Binakuromo Ogbebor

Binakuromo Ogbebor

Participant in 2014
Work history 1997-2013 News producer, editor and reporter for Gloryland Television (Also known as Niger Delta Television) Bayelsa State, Nigeria.

1994 -1996 Rivers State Television (RSTV), Nigeria.

Teaching (Seminar Tutor):
2013: Understanding Journalism Studies, Module Co-ordinator - Prof. Bob Franklin
2014: Doing Media Research, Module Co-ordinator - Dr Kerry Moore
Study history MA International Journalism (Cardiff University, Wales, UK) 2010-2011

BA English and literary Studies (University of Calabar, Nigeria) 1988 -1992

Federal Government Girls' College Benin City, Nigeria
1980 -1986

Phd Projects


Media representation of the News of the World phone hacking scandal and the Leveson inquiry

The News of the World Phone hacking scandal turned the British political-media complex upside down. Newspaper editors, media owners, journalists, private investigators were placed in the spotlight for their malpractice. The scandal resulted in the closure of a newspaper that had existed for 168 years, and led to the setting up of the Leveson inquiry. But most importantly, it stirred up a debate on the role journalism plays and is expected to play in contemporary society. Subjects of this debate include issues of public trust, press freedom, privacy, media ownership and arguments bordering on whether or not the British media need more regulation, if at all.

This research aims to analyse the media coverage of the debates arising from the phone hacking scandal and the Leveson inquiry. In it I explore the different arguments and issues that dominated this debate. Many of these arguments are based on lay and specialist normative theories of the media, and are mainly inspired by the idea that the media is entrusted with information power and as such ought to be socially responsible. The normative theories upon which my arguments are based are mostly, though not exclusively, within the precincts of liberal democratic ideals. In this vein I examine libertarian and social responsibility theories as well as various perceptions of the public sphere with special focus on the media and the public sphere. Central to the various theories in this study is the media’s role in a democratic society. This is due to the wide conception that journalism is legitimated by its role in the sustenance of democracy.
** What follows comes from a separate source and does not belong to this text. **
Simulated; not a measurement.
{"fragment": "CH2C(O)CHC(CH2)O", "formula": "C5H5O2", "face": "Ru(10-15)", "about": "Part of a network of reactions for the thermal atomic layer deposition of Ru on itself. The slab was cut from the crystal at rev-vdW-DF2's lattice (a = 2.711, c = 4.276 Å), and is 7.2 Å thick, with its lowest 50% of atoms held. It has narrow (0001) terraces, between steps of both close-packed sorts. In rev-vdW-DF2's tests of this slab with Cl, CO and an adatom, a finer k-mesh than the energies' moved an energy of adsorption by up to 0.01 eV (0.6%), a wider cell (where the site was the same) by 0.01 eV (0.6%), and more held layers by 0.13 eV (7.0%), where the percentages are of those energies' mean size.", "method": "Plane-wave PAW DFT. rev-vdW-DF2 made the structures and vibrations, from starts that learned potentials proposed, and r²SCAN+rVV10, optB88-vdW and RPBE are single points on those structures. optB88-vdW is close kin to rev-vdW-DF2, so their agreement shows little, and RPBE has no dispersion, so it binds large fragments too weakly. A star marks what is adsorbed. Each fragment is alone in its cell on a clean face, where a film that grows is crowded and rough. Energies are electronic, with no zero-point energy unless they say so. The slab is Ru80, with its lowest 40 atoms held, in a cell of 1.35 nm² by 22.5 Å, with a dipole correction. Its k-mesh is 2×2 shifted for structures and 3×3 for energies, which are extrapolated from a Gaussian smearing of 0.2 eV. Each energy had a search for lower electronic states. rev-vdW-DF2's also tested for a magnet, and the other methods have spin only where it found one. Free molecules and solids were relaxed in rev-vdW-DF2 too, in cells and meshes of their own, and each method has one cutoff for them and the slab. Atoms count as bonded within 1.22 times the sum of their covalent radii plus 0.1 Å, and hollows of different stacking aren't told apart.", "search": "The learned potential PET-MAD relaxed 112 starts, which were made by docking it at random sites. It then tried 96 changes to the lowest. Another learned potential relaxed 144 more starts. DFT relaxed 5 of the proposed structures.", "known_errors": ["Against 9 binding energies of H, O and small molecules on Ru, Rh and Ir, derived from measurements, the mean absolute error was 0.33 eV (29% of the mean size) in rev-vdW-DF2, 0.49 (43%) in r²SCAN+rVV10, 0.33 (29%) in optB88-vdW and 0.29 (25%) in RPBE. In rev-vdW-DF2, all of them were too strong. RPBE's error is mostly that of NH₃ and two alkanes, which it binds too weakly or not at all. In rev-vdW-DF2, 7 differences between them of over 0.2 eV (0.61 on average) were 25% off, and 100% had the right sign. So rev-vdW-DF2 missed our pass mark (0.2 eV and 25%, with differences under 50% off and 85% right in sign). Trends between faces are barely tested. No measured case had a halogen, a precursor or a large ligand, or was on Mo or a compound.", "A random 75 early fragments were searched again, about three times as hard and from another seed. In rev-vdW-DF2 that found a state over 0.1 eV lower (3% of a mean formation energy) in 6 of them, by at most 0.8 eV. The larger ones among them had had about 50 to 65 starts on PET-MAD, where later ones have 112."], "first_starts_that_became_something_else_on_PET-MAD": {"cyclo[C(O)CH(C(CH2)(O))CH2]*": 2, "cyclo[C(O)CH2CH2C(O)CH]*": 2, "cyclo[C(CH2)CHC(O)CH2O]*": 1, "CH2C(O)CHCH2CO*": 1}, "formation_energy_eV": {"reaction": "5 CH4(g) + 2 H2O(g) → CH2C(O)CHC(CH2)O* + 9.5 H2(g)", "rev-vdW-DF2": 3.2, "r²SCAN+rVV10": 3.55, "optB88-vdW": 3.12, "RPBE": 5.92, "range": "2.80 eV, 71% of their mean size (0.43 eV without RPBE)", "signs": "agree"}, "in_rev-vdW-DF2": {"bonded": "C to 1 Ru (×3); O to 2 Ru; O to 1 Ru", "bonds_to_the_slab_Å": {"C1–Ru(s)": [2.22], "O5–Ru(s)": [2.19, 2.22], "C6–Ru(s)": [2.23], "C9–Ru(s)": [2.16], "O12–Ru(s)": [2.01]}, "own_bonds_Å": {"C1–C4": 1.44, "C4–O5": 1.34, "C4–C6": 1.45, "C6–C8": 1.47, "C8–C9": 1.45, "C8–O12": 1.33}, "bader_charge_e": -1.17, "bader_charges_e": {"C1": -0.16, "C4": 0.59, "O5": -1.09, "C6": -0.14, "C8": 0.6, "C9": -0.18, "O12": -1.05}, "work_function_eV": {"clean": 4.87, "with_it": 4.75}, "d_band_centre_of_the_bonded_atoms_when_clean_eV": -1.41, "largest_move_of_a_slab_atom_Å": 0.15, "wavenumbers_cm-1": "126 129 158 237 276 324 349 360 392 402 427 533 586 613 631 675 712 799 856 885 910 923 983 1003 1139 1228 1268 1296 1372 1396 1402 2994 2996 3041 3077 3084", "poses_and_their_eV_above_it_on_the_structures_mesh": [["C to 1 Ru (×3); O to 2 Ru; O to 1 Ru", 0.0], ["C to 1 Ru (×3); O to 1 Ru (×2)", 0.15], ["C to 1 Ru (×3); O to 1 Ru (×2)", 0.21], ["C to 1 Ru (×3); O to 1 Ru (×2)", 0.28], ["C to 2 Ru; H to 1 Ru; O to 2 Ru; C to 1 Ru (×2); O to 1 Ru", 0.38]], "structure_Å": "C1 0.00 0.00 1.28; H2 -0.92 -0.18 1.85; H3 0.80 -0.72 1.48; C4 0.45 1.37 1.27; O5 1.77 1.59 1.27; C6 -0.41 2.54 1.31; H7 0.11 3.46 1.57; C8 -1.84 2.50 1.66; C9 -2.56 3.72 1.94; H10 -3.48 3.57 2.52; H11 -1.95 4.58 2.25; O12 -2.48 1.34 1.77; Ru(s) -0.58 -0.07 -0.86; Ru(s) 2.86 3.04 0.04; Ru(s) 3.16 0.37 0.04; Ru(s) -0.88 2.65 -0.86; Ru(s) -3.19 3.80 -0.12; Ru(s) -2.99 1.05 -0.15"}, "run_times": ["a search for a fragment's poses with the learned potential PET-MAD (92 atoms): 516 s on 16 vCPUs (Intel Xeon).", "relaxations with a learned potential, and not DFT (92 atoms): 20 s on one shared H100.", "rev-vdW-DF2 relaxation of a slab, 6 runs (80 to 92 atoms): 45 to 367 s each on 16 vCPUs (AMD EPYC, Intel Xeon).", "rev-vdW-DF2 single point on a slab, with a search for lower electronic states, 3 runs (80 to 92 atoms): 29 to 539 s each on 16 vCPUs (AMD EPYC, Intel Xeon).", "r²SCAN+rVV10 single point on a slab, with a search for lower electronic states, 2 runs (80 to 92 atoms): 156 to 254 s each on 16 vCPUs (AMD EPYC, Intel Xeon).", "optB88-vdW single point on a slab, with a search for lower electronic states, 2 runs (80 to 92 atoms): 54 to 63 s each on 16 vCPUs (AMD EPYC).", "RPBE single point on a slab, with a search for lower electronic states, 2 runs (80 to 92 atoms): 37 to 61 s each on 16 vCPUs (AMD EPYC).", "rev-vdW-DF2 force constants of an adsorbate by finite differences in the DFT code, 2 runs (92 atoms): 1,404 to 2,660 s each on 16 vCPUs (Intel Xeon)."]}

While there is a good number of articles and news reports on the debates arising from the News of the World phone hacking scandal, there is still a dearth of scholarly literature on these arguments, much less an analysis of how the subjects of the debate were represented by the media and what consequence this could have for democracy (if any). This study aspires to fill that gap using a combination of content and discourse analyses. My study sample shall be the textual content of British newspapers coverage of the scandal (both broadsheets and tabloids). This study may argue that the media fell short in its democratic role in the coverage of the debates that arose from the News of the World phone hacking scandal and the Leveson inquiry.